I was drawn to Drupal because I could see the tremendous potential of using taxonomy terms to affect the way a page looks, as well as what features might appear in it. However, I'm having trouble grasping how to make full use of this and I'm hoping someone can steer me in the right direction.
I'm familiar with the concept of parent>child, but I don't understand how to work within the hierarchy.
Let's say I have several layers of terms. For example, a term "bulldog" is a child of "dogs," which is a child of "mammals," which is a child of "animals." So we have this: animals>mammals>dogs>bulldogs.
I can conceive of several instances when I'd want to make my pages appear differently or have different blocks based on levels of that hierarchy.
For example, I might want to use a different CSS for "mammals" than what I'd use for "insects." But that CSS needs to apply to all children of "mammals" as well, such as "dogs," "cats," "pigs," etc.
And by the same token, I might want to have links to pages about dogs only appear on all pages created with different children of "dogs."

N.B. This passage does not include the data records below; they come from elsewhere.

the reaction CH3CH* → CH3C* + H* on Al/Ni-terminated NiAl(110) by harmonic transition-state theory on rev-vdW-DF2 (remark: this method missed its lab check on barriers) => log10 of the forward rate constant in s⁻¹ (200 °C) 10.6, log10 of the forward rate constant in s⁻¹ (300 °C) 11.1, log10 of the forward rate constant in s⁻¹ (400 °C) 11.5, log10 of the backward rate constant in s⁻¹ (300 °C, per site at unit coverages) 6.8
diffusion of the pair of substitutional Ge and a vacancy on Si sites along the Σ5 (310)[001] symmetric tilt grain boundary in diamond-cubic Si, charge 0 by DFT-r2SCAN (remark: not checked against measurements; not relaxed in its magnetic state) => migration barrier (along [001]) 2.44 eV, migration barrier in the easiest direction minus the bulk's 1.83 eV, migration barrier in the easiest direction minus the bulk's, plus the segregation energy 0.17 eV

Simulation summary

At the rev-vdW-DF2 level, HfZrS$_2$Se$_2$ (Cm) (+1% [010] uniaxial strain) shows an elastic strain energy of 0.812 meV atom⁻¹ and a uniaxial stress (+ tensile, − compressive) of 1.163 GPa.
According to DFT-PBEsol, Rb2AgZrOF5 (I4mm) (remark: without LO-TO splitting) has a highest phonon wavenumber at q = 0 (without LO–TO splitting) of 798 cm⁻¹.
At the DFT-PBEsol level, MgBe$_3$S$_2$Te$_2$ (Amm2) shows an aggregate shear-wave velocity V$_S$ of 2.851 km s⁻¹ and a Debye temperature from elastic constants of 348.6 K.
At the HSEsol level, Sr$_2$RuGa (R3m) (at p = 3 GPa) shows a lowest zone-centre optic mode frequency (negative when imaginary) of 80.57 cm⁻¹.
According to PET-MAD-S 1.6 (machine-learned potential), ordered SnS$_{0.5}$Se$_{0.5}$ (I4$_1$/amd) has a lowest zone-centre optic mode frequency (negative when imaginary) of -102.1 cm⁻¹.
According to hybrid DFT (HSE06), PtPd2Al (P4/mmm) has a bulk modulus K of 199 GPa.
According to hybrid DFT (HSE06), Sr$_2$CdAu (Amm2) (remark: doubtful: it includes the strain energy of another functional's geometry) has an E$_{form}$ of -0.49 eV atom⁻¹.
At the HSE06+D3(BJ) level, SnGe$_5$P$_6$ (Cm) (at p = 3 GPa) shows a computed energy gap of 0.00 eV.
According to DFT-PBEsol, RaPdCl6 (R-3m) has a lowest zone-centre optic mode frequency (negative when imaginary) of -43.78 cm⁻¹.
At the r2SCAN+D3(BJ) level, Cd$_4$Zn$_3$S$_5$Te$_2$ (R3m) (at p = 3 GPa) shows a volume of 23.7 A^3/atom.
According to PET-OMat-S (machine-learned potential), SrMoF$_6$ (P312) ((11-20) plane strained biaxially by +0.8%) has an elastic strain energy of 0.237 meV atom⁻¹ and a mean in-plane stress σ$_∥$ (positive = tensile) of 0.282 GPa.
At the DFT-PBEsol level, Ag$_3$H$_2$F (I4/mmm) shows a CBM effective mass of 0.13 mₑ.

Compound & Symmetry & System & lab value & Functional & Bulk modulus K [GPa] \\
\hline
monoclinic Hf3Zr2C2N3 & Cm & - & - & PET-OMAD-S (machine-learned potential) & 237 \\
tetragonal Pt4AgAuIn2 & P4/mmm & - & - & PET-OMat-S (machine-learned potential) & 158 \\
orthorhombic ordered Ta0.5Nb0.5O2 & Cmmm & - & - & SevenNet-l3i5 (machine-learned potential) & 221 \\
hcp Al & P63/mmc & started as hcp & Al (Fm-3m): bulk modulus = 72.2 GPa (isothermal) & EAM (force field) & 66 \\
Mg3Cu3As4 & P-43m & - & - & PET-OMAD-S (machine-learned potential) & 69 \\
cubic TiMoCo2 & Fm-3m & - & - & PBE & 197 \\
trigonal CoNiCu2 & P3m1 & - & - & PET-OMat-S (machine-learned potential) & 167 \\
cubic MnAg & Pm-3m & at the lattice parameters of CdAg & - & SevenNet-0 (machine-learned potential) & 30 \\
rhombohedral ordered Sc0.5In0.5N & R-3m & - & - & r2SCAN & 200 \\
cubic perovskite PbTiO3 & - & - & PbTiO3 (tetragonal perovskite, P4mm): bulk modulus = 82.4 GPa (powder, 298 K, Birch-Murnaghan fit, K0' fixed at 4, diamond-anvil X-ray diffraction) & PBE & 173 \\
N-phase NaNbO3 & - & - & NaNbO3 (Pbcm): bulk modulus = 157.5 GPa (298 K) & PET-OMat-S (machine-learned potential) & 100 \\
cubic YAl3 & Pm-3m & at the lattice parameters of YPt3 & - & vdW-DF-cx & 128 \\
monoclinic Al4Sb3Bi & Cm & - & - & PET-OMat-S (machine-learned potential) & 45 \\
monoclinic ZnSiO3 & Cm & - & ZnSiO3 (ilmenite): bulk modulus = 216 GPa (K' assumed 4, static compression XRD) & SevenNet-l3i5+D3(BJ) (machine-learned potential) & 121 \\
AgCrWS4 & P2/m & - & - & MACE-MPA-0 (machine-learned potential) & 45 \\
hexagonal Mg2CrB6 & P6/mmm & - & - & PET-OMat-S (machine-learned potential) & 174 \\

So here's where I have trouble understanding: When I create content about, say, bulldogs, do I have select the terms "animals," "mammals," "dogs," and "bulldogs," or is there a way to set it up so that if I select "bulldogs," the parent terms can be assumed? If it's a bulldog, it must be a mammal, so can the CSS for mammals be automatically used without me telling Drupal my page is also about mammals?